Every time you go climbing, new problems appear on the walls of your gym. These creations are the work of route setters, who must find ways to challenge you without putting you at risk. A brief conversation with Fred Charron, who has been setting problems for 20 years.
In the early 2000s, in many commercial gyms, climbers would bolt holds onto the walls in exchange for a monthly pass. In other words, almost anyone could grab a drill and put holds on a wall to create a “problem.” The result? Routes that were sometimes strange or even dangerous, holds that were occasionally painful and not always properly secured. In short, not necessarily an inviting experience for everyone.
Today, things have changed dramatically. There are now formal training programs for route setters, the practice has become professionalized, and teamwork plays a key role in ensuring that movements are interesting and varied.
Fred has spent the past two decades screwing holds on and off, testing, adjusting, and above all, observing how the craft has evolved.

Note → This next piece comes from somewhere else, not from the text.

Calculated properties

At the DFT-PBEsol level, orthorhombic HgCd2S2Se [Imm2] shows a modulus of rigidity (Hill average) of 16.30 GPa, a Hill-averaged Young's modulus of 44.70 GPa, a VRH Poisson's ratio of 0.371, a longitudinal acoustic velocity (polycrystalline average) of 3.638 km/s and a shear sound speed (polycrystalline) of 1.646 km/s. According to WC, quaternary Heusler CoFeCrGe [F-43m] has an enthalpy of formation of -0.1 eV/atom. At the DFT-HSE06 level, monoclinic ordered W1.5Mo0.5TaAl [Pm] shows a computed band-gap energy of 0.0 eV. At the PET-OMat-S (machine-learned potential) level, orthorhombic Mn2PdCo3 [Amm2] shows a wavenumber of the lowest-lying optical phonon at the Brillouin zone centre (negative if imaginary) of 102.0 cm⁻¹. At the DFT-PBEsol level, tetragonal ordered NiMoSi1.5Ge0.5 [P4mm] shows a N(E) within ~0.2 eV of E_F of 0.728 states/eV per atom. According to optPBE-vdW, cubic InCuIrTi [F-43m] has an enthalpy of formation of -0.3 eV/atom. At the DFT-PBEsol level, SnMgS2 [I-42d] shows an enthalpy of formation of -0.7 eV/atom. According to PET-OMat-S (machine-learned potential), rhombohedral HfCaCl6 [R-3] has a stiffness matrix element C44 of 15.71 GPa, a VRH Poisson's ratio of 0.173, a longitudinal acoustic velocity (polycrystalline average) of 2.941 km/s, a shear sound speed (polycrystalline) of 1.850 km/s and a Debye temperature Θ_D from the average sound velocity of 198.2 K. According to DFT-r2SCAN, monoclinic CrMnF5 [C2/c] (remark: doubtful) has a m_h* (harmonic average over directions) of 1.893 m₀. According to mBEEF, tetragonal Ag2TaHf5 [P-4m2] (uniaxial [001] strain of +2.4%) has a computed band-gap energy of 0.0 eV. According to SevenNet-l3i5+D3(BJ) (machine-learned potential), monoclinic InCdAgSe3 [Cc] has a modulus of rigidity (Hill average) of 11.19 GPa, a Hill-averaged Young's modulus of 31.19 GPa, a frequency of the highest optical mode at Γ in the computed cell of 212.5 cm⁻¹, an energy difference ΔE with respect to the Cm arrangement having 71% dissimilar-atom pairs of -0.702 meV per atom, a VRH Poisson's ratio of 0.394 and a longitudinal acoustic velocity (polycrystalline average) of 3.366 km/s. According to rev-vdW-DF2, triclinic IrLi2Br2Cl4 [P-1] ((001) biaxial strain, ε_∥ = +2%, ε_⊥ = 0) has a N(E) within ~0.2 eV of E_F of 0.820 states/eV per atom, an E_strained − E_unstrained of 2.744 meV per atom and a half-trace of the in-plane stress tensor (compression negative) of 1.129 GPa. According to DFT-PBEsol, vacancy-ordered double perovskite rubidium hexachloroplatinate has a wavenumber of the lowest-lying optical phonon at the Brillouin zone centre (negative if imaginary) of 44.53 cm⁻¹, a mean electronic dielectric constant ε_∞ of 3.342, an isotropically averaged refractive index n(λ → ∞) of 1.828 and a birefringence (n_e − n_o) of 0.000. When it is measured, the refractive index is 1.817 (powder, at 589 nm, grain immersion in white light). According to PET-OMat-S (machine-learned potential), tetragonal SnK2I6 [P4/mnc] (remark: without LO-TO splitting) has a highest Γ-point phonon frequency of 149 cm⁻¹. At the DFT-PBEsol level, rhombohedral HfZn2GeO6 [R3] shows an average electron effective mass of 0.31 m₀. According to BLYP, orthorhombic PdFeBaP2 [F222] (using the BaFeNiP2 cell parameters) has a computed band-gap energy of 0.0 eV. According to MS2, trigonal AlIn3N3As [P3m1] has a computed band-gap energy of 0.0 eV. According to DFT-HSE06, SrPd5 [F-43m] has a cell volume per atom of 18 A^3/atom. As measured, SrPd5 (P6/mmm) has a volume of 18.66 Å³/atom (diffraction). At the HSEsol level, cubic In4Ni [Im-3m] shows a B_0 of 72 GPa. According to rev-vdW-DF2, trigonal SnHfZrTe6 [P3m1] has an enthalpy of formation of -0.6 eV/atom. According to MN15-L, orthorhombic VTaNb2Ge2 [Immm] has a N(E) within ~0.2 eV of E_F of 0.572 states/eV per atom. At the LDA (VWN) level, tetragonal Bi3Tl4Sb [I4/mmm] shows a computed band-gap energy of 0.0 eV. According to DFT-r2SCAN, CeAuOS [Cmme] has a N(E) within ~0.2 eV of E_F of 1.805 states/eV per atom, a near-E_F spin polarization of 87.38 % and a maximum spin magnetic moment on a single atom of 0.729 μB. At the PET-OMat-S (machine-learned potential) level, trigonal Al3Ti3CN5 [P3m1] shows an enthalpy of formation of -1.3 eV/atom.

“In the beginning, we mostly worked with what we had,” Fred recalls. Fewer volumes. Less variety in holds. The walls themselves were simpler. Route setting was closely tied to raw performance, and setters learned on the job, without structured training. Problems were built around positive holds and direct movement and certainly not coordination moves.
One thing that has truly changed, Fred Charron notes, is the standard in terms of quality and expectations for problems, both in competitions and in commercial gyms.
“We’re still trying to standardize things to remove subjectivity from the process,” explains the veteran route setter.
There are now formal courses, stricter safety standards, and full-time setting teams. Gyms invest in the quality of route setting because they know it is at the heart of the climbing experience.
Setting as a team, with more complete and experienced crews, makes it easier to determine the direction a set should take.
Problems are designed with climbers in mind. Each grade must be challenging enough without being dangerous. “We think about the target audience for each difficulty level, what they’re capable of doing, and what they should be learning to do,” says Fred.
He also uses the RIC scale (Risk, Intensity, Complexity, developed by Tonde Katiyo and Jacky Godoffe) when designing problems. Boulders (or routes) are no longer just about holding onto grips. Are the movements complex to execute? Are there sections that feel intimidating?
Route setters draw inspiration from many sources : social media, competition circuits, and beyond. Fred, for his part, enjoys letting problems evolve directly on the wall. “I like to propose an experience. I usually have a movement in mind,” he says before building something, a process that allows for something more organic and avoids forcing unnatural sequences.
A good set should offer variety: strength, technique, coordination, route reading. It should also allow different body types to find their own solutions.
Don’t like slabs? Fred doesn’t either. “But as a route setter, I have to learn to love slabs,” he says, “because they’re part of climbing.”
Competition
The problems competitors face are both different from and similar to what you find in your gym each week. The difference, according to Fred, is that competitive climbers will generally encounter boulders that are more intense or more complex.
Well-designed problems help separate competitors in an event. Setters therefore already have a strong sense of what athletes are capable of before a competition begins.
Looking ahead, route setting will likely continue to evolve alongside the sport itself. More diversity in styles. Greater integration between training and setting. Increased attention to injury prevention.
But one thing will always remain: the desire to create a small emotional moment when someone tops a problem. That little shout at the top of a boulder. The smile on the way back down.